Every year about this time, howls of outrage arise over the fees paid to members of the Treaty of Waitangi Fisheries Commission. The protests flow naturally from the release of the commission's annual report. Four years ago, Sandra Lee, then a deputy leader of the Alliance, accused the commissioners of "creaming it" while Maori languished in dole queues. Three years ago, Willie Jackson, then an urban Maori leader, described the amount the commissioners received in honorariums and consultancy fees as outrageous. Even now, after a change of government, the song remains the same.
At the commission's annual meeting during the weekend, Annette Sykes, a Rotorua lawyer, said the near-$330,000 a former commissioner received in annual fees in the September 2000 year was "obscene." Like Sandra Lee, she compared the sum with the lot of the average Maori.

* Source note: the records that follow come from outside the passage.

DFT results

## ZnIn2SnP4 (I-42m)
r2SCAN+rVV10 results
remark: without LO-TO splitting
highest-frequency Γ mode without LO–TO splitting: 359 cm^-1

## Ca5Ge3O11 (P-1)
r2SCANh results
remark: without LO-TO splitting
highest-frequency Γ mode without LO–TO splitting: 837 cm^-1

## AgGa(SeO4)2 (C2/m)
hybrid DFT (HSE06) results
remark: without LO-TO splitting
highest-frequency Γ mode without LO–TO splitting: 988 cm^-1

## takedaite (calcium orthoborate)
r2SCAN0 results
remark: without LO-TO splitting
highest-frequency Γ mode without LO–TO splitting: 1319 cm^-1

## Pb3Tb14Se24 (C2)
r2SCAN+rVV10 results
remark: without LO-TO splitting
highest-frequency Γ mode without LO–TO splitting: 204 cm^-1

## GaTiF6 (P-1)
r2SCAN+U results
remark: without LO-TO splitting
highest-frequency Γ mode without LO–TO splitting: 648 cm^-1

## Ca3Ge9B36C (R3m)
DFT (r2SCAN) results
remark: without LO-TO splitting
highest-frequency Γ mode without LO–TO splitting: 1039 cm^-1

## Cd2O(OH)2 (P-3m1)
r2SCAN+D4 results
remark: without LO-TO splitting
highest-frequency Γ mode without LO–TO splitting: 3802 cm^-1

## Sr3Al3N5 (P-1)
DFT (r2SCAN) results
remark: without LO-TO splitting
highest-frequency Γ mode without LO–TO splitting: 794 cm^-1

## pyrochlore lutetium titanate
hybrid DFT (HSE06) results
remark: without LO-TO splitting
highest-frequency Γ mode without LO–TO splitting: 815 cm^-1

## Y9AlGe3S21 (R3)
DFT (r2SCAN) results
remark: without LO-TO splitting
highest-frequency Γ mode without LO–TO splitting: 425 cm^-1

## monoclinic Li2ZrO3 (C2/c)
PBE0 results
remark: without LO-TO splitting
highest-frequency Γ mode without LO–TO splitting: 749 cm^-1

First-principles data

[hybrid DFT (HSE06)] NaClF (I4/mmm), +1.6% biaxial strain in the (110) plane: strain perpendicular to the (110) plane = -1.087 %
[DFT (r2SCAN)] HfZr2Ag (#123), +2% equibiaxial strain in (110): strain perpendicular to the (110) plane = -2.389 %
[hybrid DFT (HSE06)] chalcopyrite silver gallium sulfide (#122), +1.6% equibiaxial strain in (110): strain perpendicular to the (110) plane = -1.383 %
[DFT (PBEsol)] Fe2CoNi (P4/mmm), -3% biaxial strain in the (110) plane: strain perpendicular to the (110) plane = 2.162 %
[DFT (r2SCAN)] chrome carbide (#127), +1.5% equibiaxial strain in (110): strain perpendicular to the (110) plane = -1.262 %
[DFT (PBEsol)] AlBN2 (#115), +3% equibiaxial strain in (110): strain perpendicular to the (110) plane = -2.711 %
[DFT (r2SCAN)] Sc2Pd2Pb (#127), +1.5% equibiaxial strain in (110): strain perpendicular to the (110) plane = -1.481 %
[DFT (r2SCAN)] Zn2InSb2 (I4/mmm), +1.2% biaxial strain in the (110) plane: strain perpendicular to the (110) plane = -1.530 %
[DFT (r2SCAN)] SrHg2Ga2 (#129), -1% equibiaxial strain in (110): strain perpendicular to the (110) plane = 0.885 %
[DFT (r2SCAN)] Sc2Hf5ZrN8 (#139), -1% equibiaxial strain in (110): strain perpendicular to the (110) plane = 0.419 %
[DFT (r2SCAN)] Zr2ScFe2Cu (I4mm), +2.4% biaxial strain in the (110) plane: strain perpendicular to the (110) plane = -1.503 %
[DFT (r2SCAN)] HfTiCu (#129), -1.5% equibiaxial strain in (110): strain perpendicular to the (110) plane = 1.518 %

HSE06 gives tetragonal Al4NiRh5 [P4/mmm] a magnetic moment of 0.2 μB/atom. r²SCAN predicts that the rhombohedral AuNSr2 (11-20) surface [R3m] (film thickness 3.8 Å) has an average distance from each atom to its closest neighbor of 2.574 Å, a distance between the top and bottom atomic planes of the slab of 2.383 Å and a minimum nearest-neighbour distance of 2.373 Å. LDA gives a neutral Mg-on-In antisite defect in tetragonal In2Mg [I4/mmm] (27-atom host supercell, Mg-rich regime) (remark: doubtful: it includes the strain energy of another functional's geometry) a formation energy of -0.2 eV. LDA gives the tetragonal Co4Ni5 (100) surface [I4/mmm] (film thickness 14.7 Å) (remark: doubtful: it includes the strain energy of another functional's geometry) a γ_surf of 3.3 J m-2.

Computed values

| Formula | Symmetry | Method | Result |
|---|---|---|---|
| RuPdSi2 | Fm-3m | MACE-MPA-0 (machine-learned potential) | lowest optical phonon at the zone centre (negative if imaginary) 94.26 cm⁻¹ |
| NbTaAl6 | P4/mmm | HISS | theoretical band gap 0.00 eV |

Simulation summary

* CdHgTe<sub>2</sub> [P3m1], (11-20) face, 6.9 Å thin film: hybrid DFT (HSE06) theoretical energy gap 2.09 eV
* Sc<sub>2</sub>Nb<sub>2</sub>AuAg [Cm], (010) face, 7.6 Å thin film: DFT (r2SCAN) theoretical energy gap 0.00 eV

DFT results

At the r²SCAN level, tetragonal ordered In$_{0.2}$Al$_{0.8}$As (space group I$\bar{4}$) shows an average volume per atom of 24 A^3/atom.
At the r2SCAN+rVV10 level, orthorhombic Y$_{2}$Se$_{3}$ (space group Fddd) shows an average volume per atom of 29 A^3/atom.
At the r2SCAN+rVV10 level, rhombohedral YCrCl$_{6}$ (space group R3) shows a total magnetic moment per atom of 0.4 μB/atom.
At the HSE06 level, tetragonal K$_{5}$Cu$_{3}$Cl$_{9}$ (space group I4mm) shows a bandgap calculated with the HSE06 hybrid functional of 1.13 eV.
According to r2SCAN+U, monoclinic CuNi(BO$_{3}$)F (space group Pc) has an E$_{compound}$ − E$_{competing}$ phases of 71 meV/atom.
According to r²SCAN, orthorhombic KNaOs$_{2}$O$_{6}$ (space group Imma) has a mass per unit volume of 6.61 g/cm^3, a cohesive energy per atom of 4.91 eV atom⁻¹ and a DOS at the Fermi level of 0.107 per eV per atom.
According to PBEsol, tetragonal Eu$_{2}$O$_{2}$Te (space group I4/mmm) has a f → unoccupied band transition energy within Hubbard-I of 8.1 eV.
According to PBEsol, tetragonal Ba$_{2}$Ag$_{2}$FeO$_{2}$Se$_{2}$ (space group I4/mmm) has a mass per unit volume of 7.02 g/cm^3.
[r2SCAN meta-GGA] an O vacancy near the interface of amorphous Al2O3 on amorphous SiO2, 3.7 Å into the amorphous Al2O3 from interface 1, at a site bonded to 3 Al (remark: one site in one model; includes a wider rearrangement of the stack; not converged with the cell's size; a lower structure may be missing; the same calculation in HSE06 missed its lab check): +2/0 trap level above the valence band edge of amorphous Al2O3 = 2.60 eV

First-principles data

Crystal & Space group & Functional & Result & lab value \\
\hline
monoclinic ordered SnSe0.5S0.5 & P21/m, monoclinic & hybrid DFT (HSE06) & computed least direct gap 1.08 eV & - \\
tetragonal Pb2Se5TaTl & I4/mcm, tetragonal & DFT (r2SCAN) & density 7.66 g/cm³; energy above competing phases 152 meV/atom; cohesive energy 3.73 eV/atom & - \\
cubic CdIn2S4 & Fd-3m, cubic & DFT (r2SCAN) & volume 23.2 Å³/atom & volume 22.48 Å³/atom (diffraction) \\
triclinic CuRhSe3Te & P-1, triclinic & DFT (r2SCAN) & magnetic moment 0.00 μB/atom & - \\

Calculated properties

[rev-vdW-DF2] NH2 on Cp-precovered Mo(110) (1.7 Cp/nm²), 1.75 nm² cell (remark: this method missed its lab check on clean surfaces; the clean surface's cell may differ in width): ΔE_ads relative to the clean surface (positive = weaker adsorption) = 0.08 eV
[rev-vdW-DF2] NH3 adsorbed on Ru(0001) precovered with 1.3 dmpd per nm², 1.59 nm² cell, dmpd: 2,4-dimethylpentadienyl (remark: this method missed its lab check on clean surfaces; the clean surface's cell may differ in width): ΔE_ads relative to the clean surface (positive = weaker adsorption) = 0.31 eV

Simulation summary

DFT-HSE06 run on cubic NbFe2In (Fm-3m), (110) biaxial strain, ε_∥ = +2%, ε_⊥ = 0 finished: mean distance to the nearest neighbour = 2.643 Å, shortest distance from Nb to its first shell of neighbours = 2.641 Å, longest distance from Nb to its first shell of neighbours = 2.684 Å
DFT-PBEsol run on Hf2PdSi2 (Immm) finished: lowest optical phonon at the zone centre (negative if imaginary) = 116.6 cm⁻¹
RPA@r2SCAN run on rhombohedral WB2 (R-3m) finished: energy of formation = -0.32 eV/atom
DFT-HSE06 run on ilmenite-type ZnTiO3, (0001) biaxial strain, ε_∥ = +2.4%, ε_⊥ = 0 finished: calculated smallest direct gap = 4.732 eV; vs measured: unstrained ZnTiO3 (R-3): band gap = 3.06 eV
vdW-DF3-opt2 run on BaCaMgTe3 (Cmcm), +1.5% biaxial strain in the (100) plane finished: calculated band gap = 1.50 eV
DFT-r2SCAN run on wurtzite GaAs, [0001]–[11-20] shear strain: +6.75% finished: lowest optical phonon at the zone centre (negative if imaginary) = 60.29 cm⁻¹
DFT-r2SCAN run on CoCuIn3 (P3m1), +3% biaxial strain in the (11-20) plane, other dimensions held finished: electron-phonon coupling constant λ = 0.183, electrons' mean free path at 300 K = 13.87 nm
DFT-PBEsol run on B20 NiSi (P213), -1% biaxial strain in the (001) plane finished: lowest optical phonon at the zone centre (negative if imaginary) = 103.9 cm⁻¹
DFT-HSE06 run on tetragonal Zr4PdAu (I422), same cell size and shape as Zr4PdCu finished: lowest optical phonon at the zone centre (negative if imaginary) = 106.0 cm⁻¹
DFT-PBEsol run on rhombohedral TlCu2InCl6 (R-3) (remark: doubtful) finished: mean electronic relative permittivity = 4.227, long-wavelength refractive index (mean over directions) = 2.056
PET-OMat-S (machine-learned potential) run on monoclinic Al3BN2Sb2 (Cm) (remark: without LO-TO splitting) finished: top optical phonon = 776 cm-1
DFT-r2SCAN run on Cr4Mg (I4/m) finished: lowest optical phonon at the zone centre (negative if imaginary) = 178.1 cm⁻¹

But, as before, there were also those still prepared to justify the fees, even though no details are ever provided on how they are earned. The message this year was of the mountain of work some commissioners had done on the sale of Brierley Investments' half-share in Sealord. In past years, the fees were attributed to attendance at hui to discuss the distribution of assets controlled by the commission.
Whaimutu Dewes, one of the highest-paid commissioners, estimated that at that time he spent between 40 and 80 hours a week on commission business. The fees, paid at a daily rate, were intended to reflect opportunities lost because he was not doing other work, he said.
Not that Mr Dewes appeared to be jibbing too much, certainly not enough to turn his back on the recompense offered by the commission. Indeed, if the commissioners had been perturbed about their hours, their other work and about the commission getting value for money, they might have asked valid questions about the way the commission operated.
Was it, for example, necessary for the commission to be paying consultancy-rate fees for its work? Would it not be better, and certainly cheaper, to employ staff at realistic salaries to do those tasks? Such staff would, as in standard corporate practice, advise and be answerable to a board of directors.
Those commissioners who reaped a rich crop of fees would doubtless point to the expertise they brought to a difficult task. Such expertise could, however, have been fostered and accumulated far more cheaply. And it is hardly irrelevant that those highly paid commissioners failed in their major mission: feuding between tribal and urban Maori continues to thwart the allocation of the commission's $800 million in fisheries assets - the result of the 1992 settlement of Maori treaty claims.
That failure prompted the Government last year to drop from the commission the likes of former chairman Sir Tipene O'Regan and Mr Dewes, and appoint seven new members.
The new chairman, Shane Jones, does not expect any commissioner will in future receive fees anywhere near those paid in the past financial year. He also says the earnings of each of the commissioners will be identified in the future. That may all be a little more comforting if similar pledges had not been made before.
Three years ago, after earlier refusing to release earnings details on spurious privacy grounds, the commission said it would make them available. But the identity of the commissioner who earned almost $330,000 is not revealed in the 2001 annual report.
About the same time, the commission also talked about paying less in consultancy fees as staff numbers increased. It maintained that commissioners' skills had been essential in the commission's early stages, but that was now behind it. This year, the the Government has instructed the commission to resolve the impasse over asset allocation within 12 months. That dictate suggests a heavy workload and much consultative work if the commission does not alter course.
The commission is clearly embarrassed by its past excesses. So it should be. The concessions to transparency and accountability being mooted by Mr Jones are welcome. They do not, however, suggest a total solution. That could be achieved only by revamping the working of the commission and dispensing with commissioners. It would be the first step toward achieving far better value for money.